▸ **Goal of the exercise**
Search the records below for the word "inverse". Pull out each line that has it.

(Dataset content)

First-principles data

[HSE06 band edges on the r2SCAN+rVV10 line-up] short-circuited WN(0001)/Pca2_1-ZrO2(001)/WN(0001) heterostructure with each electrode terminated by its W plane, 8 cation layers thick, NiAs-type WN strained to match the film, abrupt interfaces, single domain, polarization referenced to cubic fluorite (remark: this method missed its lab check; the electrode is strained by up to 6.8%): n-type Schottky barrier with polarisation pointing away from the interface = 2.37 eV, φBn at the interface where P points from the film into the electrode = 2.35 eV, hole Schottky barrier height with polarization pointing away from the interface = 3.20 eV, hole injection barrier at the electrode to which the polarization points = 3.22 eV
[r2SCAN+rVV10] SrRuO3(001)/wz-AlN(0001)/SrRuO3(001) heterostructure in short circuit with RuO2 electrode termination at both interfaces, 8 cation planes thick, cubic perovskite SrRuO3 strained to fit the film, single domain (remark: the same calculation in HSE06 missed its lab check; an electrode reconstructed; an interface reacted; sensitive to spin): n-type Schottky barrier with polarisation pointing away from the interface = 3.25 eV, φBn at the interface where P points from the film into the electrode = 2.37 eV, hole Schottky barrier height with polarization pointing away from the interface = 1.65 eV, hole injection barrier at the electrode to which the polarization points = 2.54 eV
[LDA on r2SCAN+rVV10 geometries] a shorted capacitor of wurtzite GaN (0001) between RhAl(110) electrodes, 8 cation planes thick, CsCl-type RhAl strained to fit the film, abrupt single-domain model (remark: the same calculation in HSE06 missed its lab check; the electrode is strained by up to 7.4%; in GaN, electron barriers came out too high and hole barriers too low): n-type Schottky barrier with polarisation pointing away from the interface = 0.41 eV, φBn at the interface where P points from the film into the electrode = 1.08 eV, hole Schottky barrier height with polarization pointing away from the interface = 1.55 eV, hole injection barrier at the electrode to which the polarization points = 0.88 eV
[PBEsol with a finer k-mesh on r2SCAN+rVV10 geometries] Pca2_1 Hf0.5Zr0.5O2(001) ferroelectric capacitor with Si-terminated CoSi2(001) electrodes under short-circuit boundary conditions, ordered-alloy film of 10 cation layers, fluorite-structure CoSi2 strained to the film lattice, monodomain with sharp interfaces, polarization relative to the cubic fluorite phase (remark: the same calculation in HSE06 missed its lab check; the electrode is strained by up to 5.1%): n-type Schottky barrier with polarisation pointing away from the interface = 1.28 eV, φBn at the interface where P points from the film into the electrode = 1.26 eV, hole Schottky barrier height with polarization pointing away from the interface = 2.74 eV, hole injection barrier at the electrode to which the polarization points = 2.76 eV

Calculated properties

Ga2Al2NSb3 in R3m by HSE06 -> density of states within about 0.2 eV of the Fermi level 0.097 states/eV per atom
Mo3Rh in Pm-3n, on the lattice of Nb3Rh by AM05 -> density of states within about 0.2 eV of the Fermi level 1.508 states/eV per atom
monoclinic V<sub>4</sub>Rh in C2/m, No. 12 by BEEF-vdW -> density of states within about 0.2 eV of the Fermi level 0.923 states/eV per atom
NiAl4Si in P4/mmm by r²SCAN -> density of states within about 0.2 eV of the Fermi level 0.274 states/eV per atom
tetragonal Au<sub>2</sub>AgZn in P4/mmm, No. 123 by PBEsol+SOC -> density of states within about 0.2 eV of the Fermi level 0.283 states/eV per atom
TiNbTa4 in F-43m by MS1 -> density of states within about 0.2 eV of the Fermi level 1.558 states/eV per atom
tetragonal WPtAg in P4/nmm, No. 129, under biaxial strain of -1.2% in the (001) plane by TM -> density of states within about 0.2 eV of the Fermi level 0.440 states/eV per atom, energy relative to the unstrained cell 6.328 meV/atom, mean in-plane stress, positive in tension -5.153 GPa
tetragonal VCrNi<sub>8</sub> in P4/m, No. 83, under biaxial strain of +2.4% in the (001) plane by r²SCAN -> density of states within about 0.2 eV of the Fermi level 1.197 states/eV per atom, energy relative to the unstrained cell 8.673 meV/atom, mean in-plane stress, positive in tension 5.153 GPa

First-principles data

ordered GeSe$_{0.25}$S$_{0.75}$ (space group P$\bar{1}$, #2), at 300 kelvin by r²SCAN+rVV10 -> lattice thermal conductivity (a) 5.1 W/(m K), lattice thermal conductivity (b) 5.0 W/(m K), lattice thermal conductivity (c) 2.0 W/(m K)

| compound | symmetry | case | theory | remark | result | lab value |
|---|---|---|---|---|---|---|
| HfTeSe | P3m1 | - | rev-vdW-DF2 | - | density of states within about 0.2 eV of the Fermi energy 0.202 states/eV per atom; mean Fermi velocity ⟨vF⟩ 3.861 10⁵ m/s | - |
| TiNI | - | isolated sheet, +4% uniaxial strain along a shortest lattice vector, other dimensions held | DFT-PBEsol | - | electron work function 5.69 eV | - |
| CaCuO2 | P4/mmm, tetragonal | - | DFT (r2SCAN) | - | Debye temperature (elastic) 572.4 K | - |
| AlB3N4 | Imm2 | at 4.5 GPa | r2SCAN+D3(BJ) | - | longest N–neighbour distance in the first coordination sphere 1.556 Å; dilatation ΔV/V -9.191 % | - |
| Ga2Al3Sb2As3 | Cm, monoclinic | - | DFT-PBEsol | doubtful: it includes the strain energy of another functional's geometry | enthalpy of formation -0.25 eV per atom | - |
| NaP2BiSe6 | P2_1, monoclinic | -1% biaxial strain in the (001) plane | DFT-PBE | - | lattice parameter along the a axis 6.978 Å; length of lattice vector b 7.527 Å; length of lattice vector c 10.13 Å; ρ 4.796 g/cm^3; mean nearest-neighbour distance 2.359 Å; shortest Bi–X distance (X in the first shell) 2.878 Å | - |
| Sr2ZrTiO6 | P4/mmm, tetragonal | - | DFT-PBE | - | GH 96.62 GPa; Young's modulus (Voigt–Reuss–Hill average) 240.8 GPa; elastic stiffness c11 309.9 GPa; elastic stiffness c12 82.25 GPa; elastic stiffness c13 81.23 GPa | - |
| WSTe | P-6m2 | - | rVV10 | - | mean atomic volume 22.4 Å³ per atom | - |
| ZnSiN2 | R-3m, rhombohedral | - | DFT-PBE | doubtful: it includes the strain energy of another functional's geometry | enthalpy of formation -0.26 eV per atom | - |
| Ag2ZnSnS4 | I-42m | +1.5% biaxial strain in the (110) plane | DFT-PBEsol | - | mean atomic volume 22.6 Å³ per atom | - |
| TiMoCo4 | F-43m, cubic | - | PET-OMat-S (machine-learned potential) | without LO-TO splitting | highest Γ-point phonon frequency 377 cm-1 | - |
| Fe2Co6NiSi3 | I4/mmm | +2% uniaxial strain along [100] | MACE-MPA-0 (machine-learned potential) | - | mean atomic volume 11.0 Å³ per atom | - |
| ZrO2 | P4_2/nmc, tetragonal | at 6 GPa | GW (G0W0 from LDA) | - | calculated Eg^dir 5.911 eV | ZrO2 (tetragonal, P42/nmc): smallest direct gap = 5.87 eV (film, nanostructure, 5 nm layers in Al2O3 nanolaminate, Al2O3 absorption subtracted, optical transmission and reflection) |
| Zr2CS MAX phase | - | +2.4% biaxial strain in the (11-20) plane | DFT (LDA) | - | calculated band gap 0.00 eV | unstrained Zr2CS (211 MAX phase, hexagonal, P63/mmc): band gap = 0 eV (metallic, no gap) |
| Mg14AgSb | P-6m2, hexagonal | +2% uniaxial strain along [0001] | SevenNet-l3i5 (machine-learned potential) | - | E_strained − E_unstrained 0.612 meV/atom; uniaxial normal stress (compression negative) 0.466 GPa | - |
| Lu2HfSiO7 | Cm | - | DFT-PBEsol | doubtful | harmonic average of the effective mass of holes over crystal directions 1.539 m_0 | - |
## La4P2S3 (P-6m2)
PBE results
a-axis length: 8.625 Å
unit cell dimension c: 4.076 Å
theoretical density: 4.514 g/cc
⟨d$_{NN}$⟩: 2.873 Å

## cubic ZnNi$_2$O$_4$ (Fd$\bar{3}$m)
PBE results
a-axis length: 8.281 Å
theoretical density: 5.772 g/cc
⟨d$_{NN}$⟩: 1.968 Å
shortest O nearest-neighbour distance: 1.964 Å
distance from O to its farthest first-shell neighbor: 1.988 Å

Simulation summary

PBEsol gives the (110) surface of KHgTlTe (F-43m) (11.3 Å film) (remark: doubtful: the cells may differ in a second way, such as a distortion that only some of them made, so their differences needn't come from the stated change) a valence band maximum below the vacuum level of 3.86 eV. r2SCAN gives the (112̄0) MgCN₂ surface (No. 194) (6.5 Å thick) a valence band maximum below the vacuum level of 5.67 eV. r2SCAN gives the (11-20) surface of rhombohedral BaCeO3 (R-3c) (6.2 Å film) a valence band maximum below the vacuum level of 5.17 eV. SCAN+rVV10 predicts that the (010) facet of magnesium cadmium zinc selenide MgCdZnSe₃ (No. 44) (6.2 Å thick) has a valence band maximum below the vacuum level of 5.90 eV. PBEsol gives the (11-20) surface of Li2BaSrBi2 (P-3m1) (9.9 Å film) a valence band maximum below the vacuum level of 3.30 eV. r2SCAN predicts that the (112̄0) ordered Ba₀.₅Sr₀.₅O surface (No. 187) (9.1 Å thick) has a valence band maximum below the vacuum level of 2.18 eV. PBEsol gives the (112̄0) facet of barium titanium selenide BaTiSe₃ (No. 156) (4.5 Å thick) a valence band maximum below the vacuum level of 5.04 eV. r²SCAN+D3(BJ) predicts that an atomically thin sheet of YHBrI (No. 186) (N = 4 layers) (remark: doubtful) has a valence band maximum below the vacuum level of 5.74 eV. r²SCAN+D3(BJ) gives the (001) CaSe₂O₅ surface (No. 15) (5.4 Å thick) a valence band maximum below the vacuum level of 6.72 eV. HISS+SOC gives the (100) Cd₃S₂Te surface (No. 44) (8.5 Å thick) a valence band maximum below the vacuum level of 6.49 eV. MGGAC gives the (110) surface of MgC2 (P42/mnm) (13.9 Å film) a valence band maximum below the vacuum level of 6.89 eV. vdW-DF2 predicts that the (110) ordered Sr₀.₇₅Ca₀.₂₅S surface (No. 123) (14.7 Å thick) has a valence band maximum below the vacuum level of 4.96 eV. HSE06 gives an atomically thin sheet of ordered Zr₀.₅Ti₀.₅I₂ a valence band maximum below the vacuum level of 4.46 eV. HSE12 predicts that the (101) α-CuAlBr₄ surface (No. 112) (15.0 Å thick) has a valence band maximum below the vacuum level of 7.27 eV. LDA predicts that the (100) LaInOSe₂ surface (No. 129) (8.2 Å thick) has a valence band maximum below the vacuum level of 4.87 eV. HISS gives an atomically thin sheet of manganese chromium oxide MnCr₂O₈ (No. 147) (1 layer thick) a valence band maximum below the vacuum level of 10.59 eV. r2SCAN predicts that the (010) facet of yttrium scandium telluride YScTe₃ (No. 11) (6.3 Å thick) has a valence band maximum below the vacuum level of 5.25 eV. HSE06 predicts that the (0001) facet of beryllium oxide BeO (No. 176) (4.1 Å thick) has a valence band maximum below the vacuum level of 8.31 eV. HLE17 gives an atomically thin sheet of hafnium zirconium sulfide HfZr₂S₆ (No. 162) (N = 3 layers) a valence band maximum below the vacuum level of 8.10 eV. HISS+SOC gives the (112̄0) InGa₃P₃Sb surface (No. 156) (10.1 Å thick) a valence band maximum below the vacuum level of 5.31 eV. HSE06 gives the (112̄0) RbMgSbBr₆ surface (No. 149) (10.6 Å thick) a valence band maximum below the vacuum level of 7.16 eV. HSE06+D3(BJ) predicts that an atomically thin sheet of ordered GaSe₀.₇₅S₀.₂₅ (No. 12) (N = 2 layers) has a valence band maximum below the vacuum level of 6.12 eV. optB86b-vdW gives a substitutional tellurium impurity at the selenium site in a sheet of ordered NiSe₀.₅S₁.₅ (1 of 6 replaced) (remark: doubtful) a valence band maximum below the vacuum level of 5.39 eV. PBEsol predicts that the (010) surface of ZrGeO4 (P21/c) (7.0 Å film) has a valence band maximum below the vacuum level of 7.44 eV.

DFT results

[HSEsol] zinc-blende gallium mononitride: a-axis lattice constant = 4.465 Å; vs experimental value: a = 4.52 Å (β)
[BLYP] Heusler Ru2HfSn in Fm-3m: a-axis lattice constant = 6.541 Å
[PBE0] sillenite TiBi12O20: a-axis lattice constant = 10.235 Å; vs experimental value: a = 10.176 Å (γ, bcc sillenite)
[rev-vdW-DF2] hexagonal zinc(II) sulfide: a-axis lattice constant = 3.819 Å, lattice constant c = 6.272 Å; vs experimental value: a = 3.819, c = 6.246 Å (wurtzite)
[HSE06] fcc copper: a-axis lattice constant = 3.632 Å; vs experimental value: a = 3.615 Å (fcc)
[optB86b-vdW] bismuth selenide iodide in Pnma, no. 62: a-axis lattice constant = 8.730 Å, b = 4.223 Å, lattice constant c = 10.664 Å; vs experimental value: a = 8.707, b = 4.22, c = 10.584 Å (on the paper's own axes)
[AM05] CsCl-type iron monoaluminide: a-axis lattice constant = 2.845 Å; vs experimental value: a = 2.908 Å (CsCl type, powder diffraction)
[revTPSS] Pd2ZrGa in Fm-3m: a-axis lattice constant = 6.377 Å; vs experimental value: a = 6.375 Å (polycrystal, powder XRD)
[vdW-DF-cx] hexagonal lanthanum oxysulphide in P-3m1, no. 164: a-axis lattice constant = 4.025 Å, lattice constant c = 6.890 Å; vs experimental value: a = 4.04, c = 6.89 Å (Ce2O2S type)
[LDA] Fe4Bi2O9 in Pbam, no. 55: a-axis lattice constant = 7.523 Å, b = 8.178 Å, lattice constant c = 5.762 Å; vs experimental value: a = 7.94, b = 8.44, c = 6.01 Å (diffraction, on the paper's own axes)
[PBE0] potassium red bronze (Mo3KO9): a-axis lattice constant = 15.243 Å, b = 7.630 Å, lattice constant c = 6.398 Å, beta = 92.72 degrees
[r²SCAN0] dwornikite (NiSO4·H2O): a-axis lattice constant = 6.744 Å, b = 7.647 Å, lattice constant c = 7.379 Å, beta = 116.74 degrees; vs experimental value: a = 6.829, b = 7.605, c = 7.463 Å (monoclinic kieserite type (alpha), single crystal, 293 K, C2/c setting, single-crystal XRD, on the paper's own axes)
[vdW-DF2] defect chalcopyrite In2HgTe4: a-axis lattice constant = 6.595 Å, lattice constant c = 13.081 Å; vs experimental value: a = 6.186, c = 12.37 Å (defect chalcopyrite (uncertain), 298 K)
[r²SCAN+D3] LaCuOS in P4/nmm: a-axis lattice constant = 3.961 Å, lattice constant c = 8.459 Å; vs experimental value: a = 3.999, c = 8.53 Å (X-ray diffraction)
[optB86b-vdW] Ni13Nd3B2 in P6/mmm, no. 191: a-axis lattice constant = 4.994 Å, lattice constant c = 10.876 Å; vs experimental value: a = 5.023 Å (298 K)
[r²SCAN] L12 Cu3Au in Pm-3m: a-axis lattice constant = 3.732 Å; vs experimental value: a = 3.748 Å (L1_2, 298 K)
Calculated properties

rhombohedral ordered IrBiTe0.25Se0.75 (space group R3, #146) was studied in DFT-PBEsol, where its reciprocal of the direction-averaged inverse hole effective mass equals 0.299 m_e, its polycrystalline shear modulus in the Voigt-Reuss-Hill approximation equals 71.59 GPa, its VRH Young's modulus equals 181.8 GPa, its elastic stiffness constant C11 equals 227.1 GPa and its elastic stiffness constant C12 equals 86.19 GPa.

Within TASK, Ca2LaNbO6 (space group I4/m) (remark: doubtful) is found to have a reciprocal of the direction-averaged inverse hole effective mass of 1.699 m_e.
Within r²SCAN, Y2Pd2In (C2/c) is found to have a reflectance dip wavelength of 400 nm and a R at the reflectance dip of 34 %. Ca4La2Sb3O2 (I4/mmm) was studied in r2SCAN+rVV10, where its reflectance dip wavelength equals 400 nm and its R at the reflectance dip equals 26 %. V11Ir (Immm) was studied in r²SCAN, where its reflectance dip wavelength equals 430 nm and its R at the reflectance dip equals 53 %. Rh2CuInB (P4/mmm) was studied in r²SCAN, where its reflectance dip wavelength equals 620 nm and its R at the reflectance dip equals 43 %.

(End Dataset content)

▸ **Reply to the task**
rhombohedral ordered IrBiTe0.25Se0.75 (space group R3, #146) was studied in DFT-PBEsol, where its reciprocal of the direction-averaged inverse hole effective mass equals 0.299 m_e, its polycrystalline shear modulus in the Voigt-Reuss-Hill approximation equals 71.59 GPa, its VRH Young's modulus equals 181.8 GPa, its elastic stiffness constant C11 equals 227.1 GPa and its elastic stiffness constant C12 equals 86.19 GPa.
Within TASK, Ca2LaNbO6 (space group I4/m) (remark: doubtful) is found to have a reciprocal of the direction-averaged inverse hole effective mass of 1.699 m_e.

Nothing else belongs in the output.